## EXERCISE PROMPT
List every frequency for which the text on the Bella Luna Diamante loudspeaker states a wavelength, and give that wavelength beside each one.
READING TEXT below:
Duevel Bella Luna Diamante Loudspeaker Saucer-Shaped Sound
Highly respected voices within the audiophile community, including the late Siegfried Linkwitz [HFN Mar '16], have long argued in favour of loudspeakers that exhibit continuity between their on- and off-axis responses, ensuring the spectral content of both the direct sound and early reflections have a similar spectral 'weighting'. The omnidirectional speaker is perhaps the purest example of this ideal, although engineering a box that radiates a full-bandwidth hemisphere of equal-intensity sound is not especially practical. B&O's recent BeoLab 90 [HFN Dec '16] gets close in 'omni mode' with its DSP-corrected, actively-driven array of seven tweeters, seven midrange and four woofers, albeit at some cost.
A purely passive design like the Bella Luna Diamante must attempt a compromise by working with, rather than forlornly against, what is achievable. True omnidirection radiation is possible at low bass frequencies where the very long wavelengths (100Hz = 3.43m) diffract around the tall, narrow cabinet, but at higher mid and treble frequencies the wavelengths get progressively smaller (1kHz = 0.34m; 10kHz = 3.43cm) and the output more focused – so-called 'beaming' – along the driver's forward axis.
End of READING TEXT.
INFORMATION SHOWN below:
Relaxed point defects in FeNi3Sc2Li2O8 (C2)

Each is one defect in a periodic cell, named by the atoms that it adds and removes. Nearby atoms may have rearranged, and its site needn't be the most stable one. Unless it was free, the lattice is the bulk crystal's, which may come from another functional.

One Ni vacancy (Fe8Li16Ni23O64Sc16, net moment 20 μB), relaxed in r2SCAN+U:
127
End of INFORMATION SHOWN.
INFORMATION SHOWN below:
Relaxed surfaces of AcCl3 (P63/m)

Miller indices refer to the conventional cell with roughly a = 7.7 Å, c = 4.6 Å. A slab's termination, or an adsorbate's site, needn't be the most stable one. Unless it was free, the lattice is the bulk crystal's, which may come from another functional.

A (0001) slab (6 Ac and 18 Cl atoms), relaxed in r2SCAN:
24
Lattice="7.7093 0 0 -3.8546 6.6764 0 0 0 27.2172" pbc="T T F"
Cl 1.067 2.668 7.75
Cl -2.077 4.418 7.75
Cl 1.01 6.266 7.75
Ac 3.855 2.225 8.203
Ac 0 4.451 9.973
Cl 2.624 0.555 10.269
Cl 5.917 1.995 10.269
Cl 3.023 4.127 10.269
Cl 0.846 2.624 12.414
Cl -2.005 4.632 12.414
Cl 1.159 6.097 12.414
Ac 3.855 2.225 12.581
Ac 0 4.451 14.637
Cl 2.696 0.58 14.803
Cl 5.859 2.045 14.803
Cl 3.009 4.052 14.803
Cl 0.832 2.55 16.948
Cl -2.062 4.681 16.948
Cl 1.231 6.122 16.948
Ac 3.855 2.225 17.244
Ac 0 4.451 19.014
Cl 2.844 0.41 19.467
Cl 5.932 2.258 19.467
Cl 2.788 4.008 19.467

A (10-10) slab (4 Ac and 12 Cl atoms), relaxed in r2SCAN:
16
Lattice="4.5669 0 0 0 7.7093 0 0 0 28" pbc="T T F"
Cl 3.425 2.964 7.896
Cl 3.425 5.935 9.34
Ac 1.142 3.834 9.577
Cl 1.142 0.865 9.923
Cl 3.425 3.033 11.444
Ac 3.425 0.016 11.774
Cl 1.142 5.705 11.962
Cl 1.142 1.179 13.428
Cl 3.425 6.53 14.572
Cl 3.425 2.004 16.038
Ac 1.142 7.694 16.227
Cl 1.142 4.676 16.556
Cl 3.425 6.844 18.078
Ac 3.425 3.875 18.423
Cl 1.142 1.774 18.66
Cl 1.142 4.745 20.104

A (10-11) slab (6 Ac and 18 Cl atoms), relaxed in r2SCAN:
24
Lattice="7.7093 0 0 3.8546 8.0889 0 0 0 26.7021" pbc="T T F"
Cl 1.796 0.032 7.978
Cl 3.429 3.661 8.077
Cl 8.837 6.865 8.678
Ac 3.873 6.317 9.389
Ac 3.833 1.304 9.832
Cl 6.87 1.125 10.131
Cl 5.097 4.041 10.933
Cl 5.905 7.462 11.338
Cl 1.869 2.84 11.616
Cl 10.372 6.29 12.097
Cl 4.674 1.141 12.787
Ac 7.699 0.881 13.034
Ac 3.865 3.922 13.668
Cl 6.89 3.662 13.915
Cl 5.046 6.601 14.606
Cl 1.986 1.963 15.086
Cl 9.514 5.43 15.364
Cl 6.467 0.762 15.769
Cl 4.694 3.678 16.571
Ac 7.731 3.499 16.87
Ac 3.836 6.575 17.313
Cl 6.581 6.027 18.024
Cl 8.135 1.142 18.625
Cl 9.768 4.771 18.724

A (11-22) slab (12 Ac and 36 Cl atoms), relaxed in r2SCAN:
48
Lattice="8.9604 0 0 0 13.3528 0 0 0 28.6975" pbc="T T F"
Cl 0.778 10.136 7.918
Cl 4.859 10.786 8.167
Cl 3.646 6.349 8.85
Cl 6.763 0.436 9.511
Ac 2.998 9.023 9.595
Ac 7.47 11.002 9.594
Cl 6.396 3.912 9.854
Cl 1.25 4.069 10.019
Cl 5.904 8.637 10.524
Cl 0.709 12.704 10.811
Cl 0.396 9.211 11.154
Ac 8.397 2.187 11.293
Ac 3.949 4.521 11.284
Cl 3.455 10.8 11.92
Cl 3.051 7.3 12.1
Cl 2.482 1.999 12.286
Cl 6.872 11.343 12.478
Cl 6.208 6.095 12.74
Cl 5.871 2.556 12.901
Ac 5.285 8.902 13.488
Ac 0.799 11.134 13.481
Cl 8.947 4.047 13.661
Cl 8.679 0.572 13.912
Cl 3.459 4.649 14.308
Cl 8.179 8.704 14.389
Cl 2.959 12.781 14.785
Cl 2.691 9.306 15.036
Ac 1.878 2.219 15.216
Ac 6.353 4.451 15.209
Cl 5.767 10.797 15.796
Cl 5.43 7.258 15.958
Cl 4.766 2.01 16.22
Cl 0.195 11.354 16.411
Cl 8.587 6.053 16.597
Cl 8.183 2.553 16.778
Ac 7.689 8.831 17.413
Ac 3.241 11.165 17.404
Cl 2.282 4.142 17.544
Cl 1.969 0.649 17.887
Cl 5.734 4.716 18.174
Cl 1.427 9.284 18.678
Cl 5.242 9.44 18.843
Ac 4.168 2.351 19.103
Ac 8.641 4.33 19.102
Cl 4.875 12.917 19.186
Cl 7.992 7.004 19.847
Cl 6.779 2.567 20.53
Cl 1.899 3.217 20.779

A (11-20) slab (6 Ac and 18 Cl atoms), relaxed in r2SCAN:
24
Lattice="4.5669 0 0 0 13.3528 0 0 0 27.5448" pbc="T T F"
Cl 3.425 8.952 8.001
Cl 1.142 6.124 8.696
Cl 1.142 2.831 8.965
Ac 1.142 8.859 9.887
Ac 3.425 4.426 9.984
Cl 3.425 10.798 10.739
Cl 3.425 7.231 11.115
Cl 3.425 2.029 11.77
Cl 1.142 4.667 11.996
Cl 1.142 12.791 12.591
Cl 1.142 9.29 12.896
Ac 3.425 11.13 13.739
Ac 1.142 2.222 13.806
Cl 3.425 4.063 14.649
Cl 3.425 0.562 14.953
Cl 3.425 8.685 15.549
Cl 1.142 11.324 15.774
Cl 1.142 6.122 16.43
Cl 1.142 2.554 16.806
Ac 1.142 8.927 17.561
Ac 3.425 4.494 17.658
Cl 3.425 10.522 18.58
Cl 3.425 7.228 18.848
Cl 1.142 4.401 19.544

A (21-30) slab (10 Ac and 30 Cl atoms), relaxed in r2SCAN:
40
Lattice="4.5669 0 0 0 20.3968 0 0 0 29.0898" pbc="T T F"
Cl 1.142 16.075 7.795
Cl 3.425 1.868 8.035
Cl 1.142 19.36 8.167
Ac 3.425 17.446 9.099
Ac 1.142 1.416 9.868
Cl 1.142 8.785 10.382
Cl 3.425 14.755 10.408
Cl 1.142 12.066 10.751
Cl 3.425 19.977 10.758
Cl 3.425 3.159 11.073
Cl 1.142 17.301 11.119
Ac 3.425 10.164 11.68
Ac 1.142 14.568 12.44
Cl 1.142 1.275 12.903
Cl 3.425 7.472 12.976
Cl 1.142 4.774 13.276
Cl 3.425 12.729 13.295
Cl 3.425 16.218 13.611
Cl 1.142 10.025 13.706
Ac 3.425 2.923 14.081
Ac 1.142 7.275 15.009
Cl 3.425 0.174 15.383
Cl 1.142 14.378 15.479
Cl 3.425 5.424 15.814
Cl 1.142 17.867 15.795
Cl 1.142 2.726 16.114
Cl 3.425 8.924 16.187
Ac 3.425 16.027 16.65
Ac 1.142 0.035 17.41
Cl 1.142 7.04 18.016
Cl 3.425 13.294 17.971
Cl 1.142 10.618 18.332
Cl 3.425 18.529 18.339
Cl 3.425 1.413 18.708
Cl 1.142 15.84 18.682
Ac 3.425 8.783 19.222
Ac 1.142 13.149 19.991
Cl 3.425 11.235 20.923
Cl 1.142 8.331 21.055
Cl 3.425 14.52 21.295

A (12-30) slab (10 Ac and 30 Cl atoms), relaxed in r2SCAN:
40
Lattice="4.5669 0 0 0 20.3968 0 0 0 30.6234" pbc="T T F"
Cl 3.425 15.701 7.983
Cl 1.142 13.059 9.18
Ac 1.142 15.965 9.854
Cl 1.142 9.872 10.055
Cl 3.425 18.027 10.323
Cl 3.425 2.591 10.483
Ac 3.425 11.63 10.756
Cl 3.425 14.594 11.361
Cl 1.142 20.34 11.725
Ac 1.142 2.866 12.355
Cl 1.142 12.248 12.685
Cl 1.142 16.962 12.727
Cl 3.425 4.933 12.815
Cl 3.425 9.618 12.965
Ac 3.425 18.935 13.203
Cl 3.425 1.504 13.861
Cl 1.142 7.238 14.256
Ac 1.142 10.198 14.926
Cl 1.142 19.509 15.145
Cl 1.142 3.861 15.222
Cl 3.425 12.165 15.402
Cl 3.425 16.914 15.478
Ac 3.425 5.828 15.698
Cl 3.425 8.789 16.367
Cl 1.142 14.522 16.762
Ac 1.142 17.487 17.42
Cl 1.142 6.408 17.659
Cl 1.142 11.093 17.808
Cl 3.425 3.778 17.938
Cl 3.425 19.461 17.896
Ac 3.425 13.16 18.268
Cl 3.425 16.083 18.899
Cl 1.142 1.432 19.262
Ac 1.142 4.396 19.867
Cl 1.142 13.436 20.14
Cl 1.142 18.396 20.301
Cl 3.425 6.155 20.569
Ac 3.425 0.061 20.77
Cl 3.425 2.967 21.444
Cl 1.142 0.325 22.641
End of INFORMATION SHOWN.
INFORMATION SHOWN below:
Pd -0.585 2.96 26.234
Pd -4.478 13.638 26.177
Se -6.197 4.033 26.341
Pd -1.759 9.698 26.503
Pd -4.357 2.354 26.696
End of INFORMATION SHOWN.
## TASK RESPONSE
- 100Hz: 3.43m
- 1kHz: 0.34m
- 10kHz: 3.43cm